### Required action A:
According to the passage on magic squares, what are the even squares constructed by, like the uneven ones?
### Required action B:
List every different number written in digits in the passage on magic squares, giving each one only once.

Source passage START

The necessity of constructing the two primitive squares in a different manner does not at all hinder but that each of the 20,160 constructions of the one may be combined with all the 20,160 constructions of the other: of consequence, therefore, 20,160 multiplied by itself, which makes 406,425,600, is the number of different constructions that may be made of the perfect square, which here consists of the 49 numbers of the natural progression. But as we have already observed, that a primitive square of seven numbers repeated

peated may have above 20,160 several constructions, the number 406,425,600 must come vastly short of expressing all the possible constructions of a perfect magic square of the 49 first numbers.

As to the even squares, he constructs them like the uneven ones, by two primitive squares; but the construction of primitives is different in general, and may be so a great number of ways; and those general differences admit of a great number of particular variations, which give as many different constructions of the same even square. It scarce seems possible to determine exactly, either how many general differences there may be between the construction of the primitive squares of an even square and an uneven one, nor how many particular variations each general difference may admit of; and, of consequence, we are still far from being able to determine the number of different constructions of all those that may be made by the primitive squares.

Source passage END
Provided data START

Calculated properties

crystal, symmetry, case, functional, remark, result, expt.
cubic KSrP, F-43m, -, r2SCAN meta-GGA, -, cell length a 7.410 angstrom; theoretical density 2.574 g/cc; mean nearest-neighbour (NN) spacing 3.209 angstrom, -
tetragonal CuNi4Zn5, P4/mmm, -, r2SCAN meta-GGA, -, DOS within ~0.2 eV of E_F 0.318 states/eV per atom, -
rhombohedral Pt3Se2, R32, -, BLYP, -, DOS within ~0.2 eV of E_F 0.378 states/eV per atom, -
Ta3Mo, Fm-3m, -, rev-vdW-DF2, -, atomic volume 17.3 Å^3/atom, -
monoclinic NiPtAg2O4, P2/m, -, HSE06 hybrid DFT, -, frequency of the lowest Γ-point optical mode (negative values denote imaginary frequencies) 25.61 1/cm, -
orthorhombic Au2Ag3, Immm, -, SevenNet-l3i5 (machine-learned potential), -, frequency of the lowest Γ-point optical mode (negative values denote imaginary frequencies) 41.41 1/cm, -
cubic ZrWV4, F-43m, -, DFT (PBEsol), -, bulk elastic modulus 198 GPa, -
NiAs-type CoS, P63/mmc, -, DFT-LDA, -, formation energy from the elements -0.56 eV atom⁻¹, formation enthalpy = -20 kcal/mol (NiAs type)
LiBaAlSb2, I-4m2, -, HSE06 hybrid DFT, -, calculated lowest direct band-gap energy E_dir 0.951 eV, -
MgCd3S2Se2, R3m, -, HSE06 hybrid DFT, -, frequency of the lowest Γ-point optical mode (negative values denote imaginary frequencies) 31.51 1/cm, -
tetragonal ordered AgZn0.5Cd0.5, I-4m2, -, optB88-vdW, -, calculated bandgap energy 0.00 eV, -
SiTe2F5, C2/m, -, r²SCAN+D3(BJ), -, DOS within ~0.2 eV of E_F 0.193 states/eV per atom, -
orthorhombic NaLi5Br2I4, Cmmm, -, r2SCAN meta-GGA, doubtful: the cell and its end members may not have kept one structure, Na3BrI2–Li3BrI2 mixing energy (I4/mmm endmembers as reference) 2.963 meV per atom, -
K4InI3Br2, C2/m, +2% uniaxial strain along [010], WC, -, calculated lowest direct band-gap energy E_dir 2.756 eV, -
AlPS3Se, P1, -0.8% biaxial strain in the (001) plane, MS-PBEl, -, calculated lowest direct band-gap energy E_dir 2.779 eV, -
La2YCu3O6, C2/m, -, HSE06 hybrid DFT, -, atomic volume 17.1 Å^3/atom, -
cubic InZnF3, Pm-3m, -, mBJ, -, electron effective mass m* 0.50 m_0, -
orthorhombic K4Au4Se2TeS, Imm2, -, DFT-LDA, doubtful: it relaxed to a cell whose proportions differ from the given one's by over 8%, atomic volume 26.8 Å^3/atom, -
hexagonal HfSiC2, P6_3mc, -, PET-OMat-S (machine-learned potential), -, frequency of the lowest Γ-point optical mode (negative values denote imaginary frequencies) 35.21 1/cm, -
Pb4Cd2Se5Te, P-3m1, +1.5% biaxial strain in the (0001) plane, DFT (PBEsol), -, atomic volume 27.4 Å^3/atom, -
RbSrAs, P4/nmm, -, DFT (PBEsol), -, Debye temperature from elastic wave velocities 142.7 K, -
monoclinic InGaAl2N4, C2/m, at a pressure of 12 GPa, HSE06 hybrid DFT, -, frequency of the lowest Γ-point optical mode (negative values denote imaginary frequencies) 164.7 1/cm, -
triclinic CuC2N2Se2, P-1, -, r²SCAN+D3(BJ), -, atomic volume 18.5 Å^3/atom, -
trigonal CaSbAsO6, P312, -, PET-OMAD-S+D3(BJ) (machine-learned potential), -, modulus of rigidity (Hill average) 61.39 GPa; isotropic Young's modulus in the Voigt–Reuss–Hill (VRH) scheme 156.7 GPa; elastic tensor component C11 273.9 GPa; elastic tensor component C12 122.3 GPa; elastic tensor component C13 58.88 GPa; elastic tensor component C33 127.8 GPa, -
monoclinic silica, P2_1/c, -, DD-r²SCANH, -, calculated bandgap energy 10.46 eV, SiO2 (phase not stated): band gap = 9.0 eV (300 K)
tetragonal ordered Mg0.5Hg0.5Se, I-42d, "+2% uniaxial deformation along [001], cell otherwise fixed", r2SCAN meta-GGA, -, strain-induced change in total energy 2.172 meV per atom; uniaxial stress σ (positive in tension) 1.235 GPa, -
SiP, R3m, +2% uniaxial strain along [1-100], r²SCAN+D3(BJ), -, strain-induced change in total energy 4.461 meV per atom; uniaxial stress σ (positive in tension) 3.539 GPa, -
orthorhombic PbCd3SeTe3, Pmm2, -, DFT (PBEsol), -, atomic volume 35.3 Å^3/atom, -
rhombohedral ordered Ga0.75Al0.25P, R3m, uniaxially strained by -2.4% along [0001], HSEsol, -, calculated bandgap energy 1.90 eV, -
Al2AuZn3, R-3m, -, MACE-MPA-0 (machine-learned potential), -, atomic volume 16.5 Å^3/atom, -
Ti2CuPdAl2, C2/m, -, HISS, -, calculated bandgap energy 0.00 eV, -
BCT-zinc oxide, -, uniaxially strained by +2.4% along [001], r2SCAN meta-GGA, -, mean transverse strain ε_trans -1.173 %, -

Provided data END
Provided data START

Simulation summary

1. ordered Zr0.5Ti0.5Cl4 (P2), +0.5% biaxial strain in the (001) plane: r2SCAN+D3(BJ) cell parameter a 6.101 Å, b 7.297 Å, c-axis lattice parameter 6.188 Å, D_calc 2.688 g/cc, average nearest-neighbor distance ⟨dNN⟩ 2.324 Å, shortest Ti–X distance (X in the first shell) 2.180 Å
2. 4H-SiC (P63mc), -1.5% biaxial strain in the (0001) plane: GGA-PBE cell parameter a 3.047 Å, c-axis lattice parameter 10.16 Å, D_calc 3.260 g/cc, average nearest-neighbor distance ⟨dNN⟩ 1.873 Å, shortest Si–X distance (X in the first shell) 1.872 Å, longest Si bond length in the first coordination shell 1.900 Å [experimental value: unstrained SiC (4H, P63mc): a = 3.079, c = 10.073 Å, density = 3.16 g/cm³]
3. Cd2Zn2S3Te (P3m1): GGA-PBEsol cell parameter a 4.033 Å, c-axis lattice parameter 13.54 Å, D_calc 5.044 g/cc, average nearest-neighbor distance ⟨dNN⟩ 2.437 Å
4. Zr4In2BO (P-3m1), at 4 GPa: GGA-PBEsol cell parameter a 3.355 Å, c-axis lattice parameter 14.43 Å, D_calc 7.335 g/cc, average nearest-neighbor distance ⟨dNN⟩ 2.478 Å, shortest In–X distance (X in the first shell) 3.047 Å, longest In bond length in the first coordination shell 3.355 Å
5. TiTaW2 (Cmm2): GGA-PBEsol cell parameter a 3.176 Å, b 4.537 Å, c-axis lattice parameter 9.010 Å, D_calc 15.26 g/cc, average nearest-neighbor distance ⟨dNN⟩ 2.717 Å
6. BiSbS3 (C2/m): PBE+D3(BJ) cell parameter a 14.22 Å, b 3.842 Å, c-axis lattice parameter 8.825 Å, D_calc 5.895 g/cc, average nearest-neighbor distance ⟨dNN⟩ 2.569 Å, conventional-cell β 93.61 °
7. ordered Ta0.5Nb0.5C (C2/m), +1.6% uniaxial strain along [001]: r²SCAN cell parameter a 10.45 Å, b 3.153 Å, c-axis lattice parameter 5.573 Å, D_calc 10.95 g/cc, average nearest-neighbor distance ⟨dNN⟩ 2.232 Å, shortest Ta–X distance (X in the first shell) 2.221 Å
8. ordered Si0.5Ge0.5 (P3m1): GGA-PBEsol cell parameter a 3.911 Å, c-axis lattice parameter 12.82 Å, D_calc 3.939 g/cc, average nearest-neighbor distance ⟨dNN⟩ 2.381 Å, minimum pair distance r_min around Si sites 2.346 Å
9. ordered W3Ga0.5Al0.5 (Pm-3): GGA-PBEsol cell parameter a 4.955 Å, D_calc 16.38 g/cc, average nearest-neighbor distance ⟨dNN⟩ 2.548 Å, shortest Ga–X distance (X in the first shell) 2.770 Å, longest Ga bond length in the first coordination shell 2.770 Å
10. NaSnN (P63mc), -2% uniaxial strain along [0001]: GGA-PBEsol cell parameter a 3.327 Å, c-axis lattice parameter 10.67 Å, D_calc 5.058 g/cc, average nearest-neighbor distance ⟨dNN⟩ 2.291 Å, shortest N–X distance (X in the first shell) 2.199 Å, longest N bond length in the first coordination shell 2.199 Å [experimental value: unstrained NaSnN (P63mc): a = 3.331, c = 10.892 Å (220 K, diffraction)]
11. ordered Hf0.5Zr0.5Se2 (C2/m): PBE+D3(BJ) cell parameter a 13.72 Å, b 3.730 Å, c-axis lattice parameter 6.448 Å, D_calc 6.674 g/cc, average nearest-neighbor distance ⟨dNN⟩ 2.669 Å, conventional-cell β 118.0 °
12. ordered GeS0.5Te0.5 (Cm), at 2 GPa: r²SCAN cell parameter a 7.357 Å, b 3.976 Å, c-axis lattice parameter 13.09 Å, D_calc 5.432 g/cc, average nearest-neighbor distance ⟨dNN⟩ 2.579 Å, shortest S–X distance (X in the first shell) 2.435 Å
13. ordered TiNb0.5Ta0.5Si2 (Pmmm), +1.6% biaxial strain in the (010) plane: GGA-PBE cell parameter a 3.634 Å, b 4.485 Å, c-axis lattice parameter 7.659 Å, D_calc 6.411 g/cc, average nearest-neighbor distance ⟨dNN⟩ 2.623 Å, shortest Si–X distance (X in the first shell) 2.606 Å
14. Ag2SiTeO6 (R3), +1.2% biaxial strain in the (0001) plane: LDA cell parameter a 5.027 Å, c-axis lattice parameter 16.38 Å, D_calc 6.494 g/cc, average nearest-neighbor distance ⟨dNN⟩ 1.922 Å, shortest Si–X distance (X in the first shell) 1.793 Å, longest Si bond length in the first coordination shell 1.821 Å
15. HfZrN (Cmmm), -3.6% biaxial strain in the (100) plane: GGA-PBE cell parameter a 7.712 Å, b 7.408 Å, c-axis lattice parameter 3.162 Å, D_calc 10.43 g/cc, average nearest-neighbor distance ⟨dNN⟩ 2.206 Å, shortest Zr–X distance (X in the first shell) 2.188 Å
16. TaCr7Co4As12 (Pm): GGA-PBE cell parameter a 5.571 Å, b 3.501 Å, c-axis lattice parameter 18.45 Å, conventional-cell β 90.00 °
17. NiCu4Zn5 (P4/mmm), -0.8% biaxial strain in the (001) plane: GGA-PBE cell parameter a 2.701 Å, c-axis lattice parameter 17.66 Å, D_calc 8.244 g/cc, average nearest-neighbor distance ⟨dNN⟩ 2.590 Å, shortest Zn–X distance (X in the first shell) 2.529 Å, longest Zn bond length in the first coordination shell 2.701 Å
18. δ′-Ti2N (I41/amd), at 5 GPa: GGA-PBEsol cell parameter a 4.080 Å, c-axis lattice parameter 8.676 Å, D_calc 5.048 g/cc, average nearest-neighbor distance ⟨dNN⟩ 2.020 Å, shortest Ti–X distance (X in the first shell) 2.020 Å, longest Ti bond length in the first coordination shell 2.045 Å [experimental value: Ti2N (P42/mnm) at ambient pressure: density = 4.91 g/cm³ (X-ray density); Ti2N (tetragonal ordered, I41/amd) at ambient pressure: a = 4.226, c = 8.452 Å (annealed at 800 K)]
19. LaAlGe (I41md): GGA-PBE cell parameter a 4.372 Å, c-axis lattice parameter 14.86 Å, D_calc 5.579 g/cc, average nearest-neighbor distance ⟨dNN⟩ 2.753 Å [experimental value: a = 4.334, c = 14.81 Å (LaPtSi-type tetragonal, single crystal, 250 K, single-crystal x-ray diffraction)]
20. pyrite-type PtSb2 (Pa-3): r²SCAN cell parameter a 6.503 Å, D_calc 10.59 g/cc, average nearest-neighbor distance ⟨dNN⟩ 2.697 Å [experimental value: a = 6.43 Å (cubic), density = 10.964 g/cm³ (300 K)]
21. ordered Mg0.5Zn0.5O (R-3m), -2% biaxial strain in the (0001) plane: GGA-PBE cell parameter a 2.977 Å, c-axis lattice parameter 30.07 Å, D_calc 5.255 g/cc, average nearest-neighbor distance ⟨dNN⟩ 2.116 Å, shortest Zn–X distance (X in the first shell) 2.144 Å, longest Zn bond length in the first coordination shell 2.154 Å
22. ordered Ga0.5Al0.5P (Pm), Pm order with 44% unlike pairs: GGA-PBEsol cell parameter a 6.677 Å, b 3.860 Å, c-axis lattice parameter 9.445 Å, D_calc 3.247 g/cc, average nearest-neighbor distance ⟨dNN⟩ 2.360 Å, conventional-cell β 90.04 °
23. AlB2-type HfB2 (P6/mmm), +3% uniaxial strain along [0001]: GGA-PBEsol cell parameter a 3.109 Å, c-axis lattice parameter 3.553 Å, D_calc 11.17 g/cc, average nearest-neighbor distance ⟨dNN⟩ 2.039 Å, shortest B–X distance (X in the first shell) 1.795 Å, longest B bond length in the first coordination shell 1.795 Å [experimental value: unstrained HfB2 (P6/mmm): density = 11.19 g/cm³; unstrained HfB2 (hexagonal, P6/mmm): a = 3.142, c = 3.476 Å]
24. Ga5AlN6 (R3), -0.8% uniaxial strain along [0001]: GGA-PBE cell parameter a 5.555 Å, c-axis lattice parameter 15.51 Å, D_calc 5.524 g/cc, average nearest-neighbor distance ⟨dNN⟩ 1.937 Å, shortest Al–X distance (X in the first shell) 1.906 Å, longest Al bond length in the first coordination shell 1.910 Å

Provided data END
Provided data START

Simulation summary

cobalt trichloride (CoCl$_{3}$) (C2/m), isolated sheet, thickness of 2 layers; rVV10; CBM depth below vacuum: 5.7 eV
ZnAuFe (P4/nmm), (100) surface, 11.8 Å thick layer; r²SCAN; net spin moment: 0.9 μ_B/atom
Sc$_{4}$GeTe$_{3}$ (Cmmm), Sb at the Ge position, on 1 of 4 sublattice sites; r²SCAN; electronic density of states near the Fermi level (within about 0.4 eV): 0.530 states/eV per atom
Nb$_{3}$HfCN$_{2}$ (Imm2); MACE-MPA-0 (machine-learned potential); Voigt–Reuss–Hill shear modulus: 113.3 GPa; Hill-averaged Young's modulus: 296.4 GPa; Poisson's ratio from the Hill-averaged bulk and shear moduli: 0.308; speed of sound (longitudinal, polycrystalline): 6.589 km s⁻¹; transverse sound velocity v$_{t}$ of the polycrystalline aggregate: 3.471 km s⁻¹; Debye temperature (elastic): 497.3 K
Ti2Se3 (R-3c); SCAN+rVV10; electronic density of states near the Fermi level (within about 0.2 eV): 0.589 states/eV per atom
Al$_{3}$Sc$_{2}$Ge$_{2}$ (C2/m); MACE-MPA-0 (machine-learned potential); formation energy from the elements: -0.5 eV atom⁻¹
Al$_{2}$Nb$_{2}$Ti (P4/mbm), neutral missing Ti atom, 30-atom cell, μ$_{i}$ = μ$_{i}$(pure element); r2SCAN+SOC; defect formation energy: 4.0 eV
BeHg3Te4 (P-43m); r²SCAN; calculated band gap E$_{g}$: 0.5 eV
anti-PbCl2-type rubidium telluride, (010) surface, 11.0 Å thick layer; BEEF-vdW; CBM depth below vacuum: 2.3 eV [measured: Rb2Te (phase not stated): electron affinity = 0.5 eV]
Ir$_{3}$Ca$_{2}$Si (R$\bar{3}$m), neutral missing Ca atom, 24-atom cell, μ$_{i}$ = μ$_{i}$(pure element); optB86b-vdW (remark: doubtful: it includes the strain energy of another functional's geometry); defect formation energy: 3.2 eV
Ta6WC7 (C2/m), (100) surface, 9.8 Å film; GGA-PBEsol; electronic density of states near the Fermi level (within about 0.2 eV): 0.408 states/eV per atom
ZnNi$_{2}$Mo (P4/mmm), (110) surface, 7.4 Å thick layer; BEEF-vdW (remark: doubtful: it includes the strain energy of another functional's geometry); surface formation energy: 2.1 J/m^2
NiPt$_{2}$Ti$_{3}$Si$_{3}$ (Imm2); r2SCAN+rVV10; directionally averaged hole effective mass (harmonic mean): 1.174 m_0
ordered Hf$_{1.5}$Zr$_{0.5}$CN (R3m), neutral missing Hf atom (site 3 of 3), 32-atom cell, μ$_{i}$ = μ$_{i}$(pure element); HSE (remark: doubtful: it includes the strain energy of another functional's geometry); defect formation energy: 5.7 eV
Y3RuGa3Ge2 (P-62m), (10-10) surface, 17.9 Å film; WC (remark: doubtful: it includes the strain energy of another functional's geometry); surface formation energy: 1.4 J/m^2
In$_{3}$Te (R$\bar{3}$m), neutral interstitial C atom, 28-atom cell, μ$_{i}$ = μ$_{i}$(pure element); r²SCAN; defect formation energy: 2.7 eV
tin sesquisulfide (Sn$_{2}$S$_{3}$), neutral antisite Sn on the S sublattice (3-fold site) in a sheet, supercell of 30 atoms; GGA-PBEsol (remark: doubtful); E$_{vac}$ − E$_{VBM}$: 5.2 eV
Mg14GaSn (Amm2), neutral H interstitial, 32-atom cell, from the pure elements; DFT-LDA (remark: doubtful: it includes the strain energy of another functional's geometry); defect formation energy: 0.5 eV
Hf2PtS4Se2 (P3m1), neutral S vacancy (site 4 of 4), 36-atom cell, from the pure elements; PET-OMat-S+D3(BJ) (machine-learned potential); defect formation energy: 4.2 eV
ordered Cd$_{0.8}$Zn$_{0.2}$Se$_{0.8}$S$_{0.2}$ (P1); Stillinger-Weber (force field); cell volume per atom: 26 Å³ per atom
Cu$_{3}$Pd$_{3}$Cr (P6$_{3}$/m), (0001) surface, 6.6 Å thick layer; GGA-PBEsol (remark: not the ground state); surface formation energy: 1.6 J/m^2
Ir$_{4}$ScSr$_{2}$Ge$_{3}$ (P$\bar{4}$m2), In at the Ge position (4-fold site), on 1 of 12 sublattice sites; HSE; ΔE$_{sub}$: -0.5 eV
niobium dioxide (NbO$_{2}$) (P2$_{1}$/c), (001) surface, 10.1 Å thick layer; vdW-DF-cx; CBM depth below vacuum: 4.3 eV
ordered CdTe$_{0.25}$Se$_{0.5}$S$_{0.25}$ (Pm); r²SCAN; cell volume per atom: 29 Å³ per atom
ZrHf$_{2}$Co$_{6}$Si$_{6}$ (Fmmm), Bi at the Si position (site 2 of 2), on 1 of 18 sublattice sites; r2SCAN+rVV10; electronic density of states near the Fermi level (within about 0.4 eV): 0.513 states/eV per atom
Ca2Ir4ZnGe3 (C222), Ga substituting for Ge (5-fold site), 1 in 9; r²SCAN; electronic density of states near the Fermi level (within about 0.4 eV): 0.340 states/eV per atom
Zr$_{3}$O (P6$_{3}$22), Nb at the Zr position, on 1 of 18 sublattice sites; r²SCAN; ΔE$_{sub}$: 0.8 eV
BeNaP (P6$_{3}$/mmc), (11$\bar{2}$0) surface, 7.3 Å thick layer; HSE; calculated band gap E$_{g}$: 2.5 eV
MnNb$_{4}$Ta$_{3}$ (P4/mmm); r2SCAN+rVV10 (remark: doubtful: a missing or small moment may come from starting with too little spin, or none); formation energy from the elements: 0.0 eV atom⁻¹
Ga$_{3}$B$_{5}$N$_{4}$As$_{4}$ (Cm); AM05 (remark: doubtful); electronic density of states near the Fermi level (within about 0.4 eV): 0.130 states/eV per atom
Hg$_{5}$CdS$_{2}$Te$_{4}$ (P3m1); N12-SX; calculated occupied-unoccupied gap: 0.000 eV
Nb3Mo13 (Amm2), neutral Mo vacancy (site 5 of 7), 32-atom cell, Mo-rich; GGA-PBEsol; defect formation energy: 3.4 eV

Provided data END

### Output A:
Two primitive squares.

### Output B:
20,160; 406,425,600; 49